The Fed raised interest rates from 2016 through 2019, meaning the 2017 boom occurred in a similar situation. But crypto prices bottomed out in mid-2019 when interest rates hit a high for the decade.
Ryan Watkins, a former Messari analyst who launched a crypto hedge fund this month, sees the current environment as unprecedented. “We are at the mercy of a broader macroeconomic slowdown which is hurting risk assets across the board,” the hedge fund manager said. “This is something crypto has never been through.”
The crypto market’s different this time around, too. The collapse of the Terra stablecoin network took $25 billion from DeFi, and within two weeks of its crash, the market has shed nearly $700B in value.
Watkins believes crypto has made real progress in the last four years. “Although [the] industry is still immature and most projects are garbage, this time around there are some projects that have product market fit,” he said. The hedge fund manager added that despite differences in the macro environment and increased user traction, the current crypto downturn is more similar to the last than it is different.
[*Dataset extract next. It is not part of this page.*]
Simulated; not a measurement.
{"formula": "Sc2S3", "space_group": "Fddd", "property": "point defect", "of": {"defect": "P on S's site", "site": ["S", "32h", 0.1166, 0.3702, 0.2056]}, "method": {"name": "r²SCAN supercell at one k-point, searched from several starting structures in PBEsol, corrected for its size, and set against HSE06's band edges", "program": "VASP 6.6.1, with our DFT code for the band edges and the permittivity, and pydefect 0.10.1 for the correction", "known_error": "Twenty-four acceptors' levels were 0.26 eV from measured ones on average, and mostly too deep; formation energies were 0.5 eV off for Schottky and Frenkel pairs, nearly all in halides, and a like calculation of neutral oxygen vacancies was 0.8 eV off."}, "notes": ["Only the nearest neighbours are listed, so longer bonds may be left out.", "The remaining notes are on the crystal's structure and ground state.", "The gap in r²SCAN is typically 20 to 30% too narrow, by our tests."], "values": {"host_band_gap_eV": 1.99, "stable_charges": [3, 0, -1], "further_charges_may_be_stable": true, "transition_levels": [{"charges": "+3/0", "above_valence_band_eV": 0.7, "below_conduction_band_eV": 1.29}, {"charges": "0/-1", "above_valence_band_eV": 0.78, "below_conduction_band_eV": 1.21}], "formation_energy_with_fermi_level_at_valence_band_top_eV": {"+3": -0.41, "+2": 0.85, "+1": 1.02, "0": 1.69, "-1": 2.48}, "formation_energy_with_fermi_level_in_mid_gap_eV": 1.48, "growth_for_these_energies": {"favours_the_defect": "most", "chemical_potentials_from_elements_at_0_K_eV": {"P": 0.0, "S": -1.4}, "in_equilibrium_with": ["elemental P", "solid Sc₆P₅S from Alexandria"]}, "unpaired_electrons": {"+3": 0, "0": 1, "-1": 0}, "capture_of_a_carrier": {"charge_before": 0, "captures": "electron", "zero_phonon_line_eV": 1.21, "relaxation_energy_eV": 0.47, "mean_phonon_energy_meV": 34, "huang_rhys_factor": 13.6, "classical_barrier_to_nonradiative_capture_eV": 0.29, "emission_peak_if_radiative_eV": 0.74, "emission_width_at_300_K_eV": 0.39}}, "structure": {"origin_choice": 2, "cell": {"a": 7.414, "b": 10.418, "c": 22.121}, "sites": [["Sc", "16g", 0.125, 0.125, 0.0414], ["Sc", "16g", 0.125, 0.125, 0.3775], ["S", "16e", 0.3654, 0.125, 0.125], ["S", "32h", 0.1166, 0.3702, 0.2056]], "relaxed_in": "r²SCAN", "starting_structure": "a calculated one from the Materials Project"}, "ground_state": {"method": "r²SCAN", "program": "our DFT code", "energy_above_hull_meV_per_atom": 0, "magnetic_order": "none"}, "notes_on_the_results": {"notes": ["Charges from +3 to −1 were calculated, in a supercell of 60 atoms whose images lie 10.4 Å apart. There, at one mean-value k-point, away from Γ, VASP relaxed 17 defect structures with PBEsol, and then, with r²SCAN, the best at each charge that the defect held. A relaxation stops, often at its first step in the second functional, once it is predicted to gain under 4 meV more in the first or 8 meV in the second, and that gain is counted. One that runs out of steps may have up to 50 meV left. The size correction (after Kumagai and Oba) uses a static permittivity of 19 to 20 by axis. Of two sites it is on the one that is lowest at a charge of −1, by 0.08 eV in PBEsol. Its other charges were started only there, and on another site its levels may differ.", "Aligned by the mean electrostatic potential, HSE06's valence-band top lies 0.31 eV below r²SCAN's, and its conduction-band bottom 0.29 eV above r²SCAN's, whose gap is 1.39 eV with the supercell's settings. Unless it is said below, a deep level stays put while those edges move, so its depth changes by that edge's shift.", "The level (+3/0) takes more than one electron at once (negative U), and there the charge +2 lies 0.56 eV higher and +1 lies 0.02 eV higher.", "At a charge of −1, it has 4 Sc at 2.56 Å, where S had 4 Sc at 2.56 to 2.61 Å. At a charge of 0, with one unpaired electron and 54% of the atoms' spin on one P, it has 4 Sc at 2.63 to 2.66 Å, where S had 4 Sc at 2.56 to 2.61 Å. At a charge of +3, it has 2 S at 2.14 Å and 1 Sc at 2.77 Å, where S had 4 Sc at 2.56 to 2.61 Å (of which 3 Sc are now 2.94 to 3.96 Å away), and lies 1.9 Å off the site, and one Sc atom has moved 1.8 Å away from the defect's site.", "At a charge of +1 it or the atoms near it can rearrange, but the best such structure that was found misses being stable by 0.02 eV where it comes nearest: it has 1 S at 2.25 Å and 4 Sc at 2.52 to 2.74 Å, where S had 4 Sc at 2.56 to 2.61 Å, and lies 0.6 Å off the site, and one S atom has moved 0.7 Å towards the defect's site.", "At a charge of 0 the defect can capture an electron from the conduction-band bottom, which frees 1.21 eV. The atoms then move, by 1.8 amu^½ Å in mass-weighted distance, and give 0.47 eV to phonons, so the emission peaks at 0.74 eV. Of that relaxation, 0.15 eV is the correction for the cell's size, mostly for the ions' polarisation beyond it. The motion and its forces are only those within the cell. By the forces that set off that motion, the phonons' mean energy is 34 meV, and so the Huang–Rhys factor is 14. That makes the band 0.30 eV wide at half its height in the cold, and 0.39 eV at 300 K. The two states' parabolas cross 0.29 eV up, which is the classical barrier to capture without light. Any error in HSE06's gap passes into these energies. Stiff modes rule the phonons' mean energy, so the Huang–Rhys factor is a lower bound. In our tests in GaN, this method's emission peaks were 0.15 to 0.9 eV too low.", "With the Fermi level less than 0.14 eV above the valence-band top its energy is below zero, so it would form until it had pushed the Fermi level back."]}, "run_times": {"this_property": ["Our DFT code, r²SCAN single point (20 atoms, 24 k-points): 10 s on 4 vCPUs (AMD EPYC).", "Our DFT code, HSE06 single point (20 atoms, 48 k-points): 1.7 min on 32 vCPUs (AMD EPYC).", "Our DFT code, r²SCAN single point with band energies (20 atoms, 63 k-points, bands at 4 k-points): 13 s on 4 vCPUs (AMD EPYC).", "Our DFT code, r²SCAN DFPT Γ-point phonons, permittivity and Born charges with their ground state (20 atoms, 48 k-points, further k-points of its own for the field's response): 70 s on 16 vCPUs (AMD EPYC).", "pydefect, finite-size charge corrections, 27 runs: 2 to 5 s each on 4 vCPUs (AMD EPYC), summing to 72 s.", "Its runs, timed or not, include those on the perfect crystal, and any on an element, but not those behind its hull of competing phases."]}}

And a crypto winter might not be all bad: investors have a lot more distractions. “There was literally nothing to do during the 2018 bear market,” said The DeFi Edge. “DeFi, GameFi, and NFTs didn’t exist yet. So many people lost interest because of how boring it was. Now we have billions in value locked up and more talented builders than ever before.”
A report by Electric Capital published in January measured web3 development activity at an all-time high – but, with monthly peaks of 18,416 active developers, still small. Electric Capital found that developers stuck around during the last bear market, with the bull attracting more.
Longtime holders with sizable crypto portfolios can only hope developers hold on through this bear market, too. Those new to the cold may be shivering.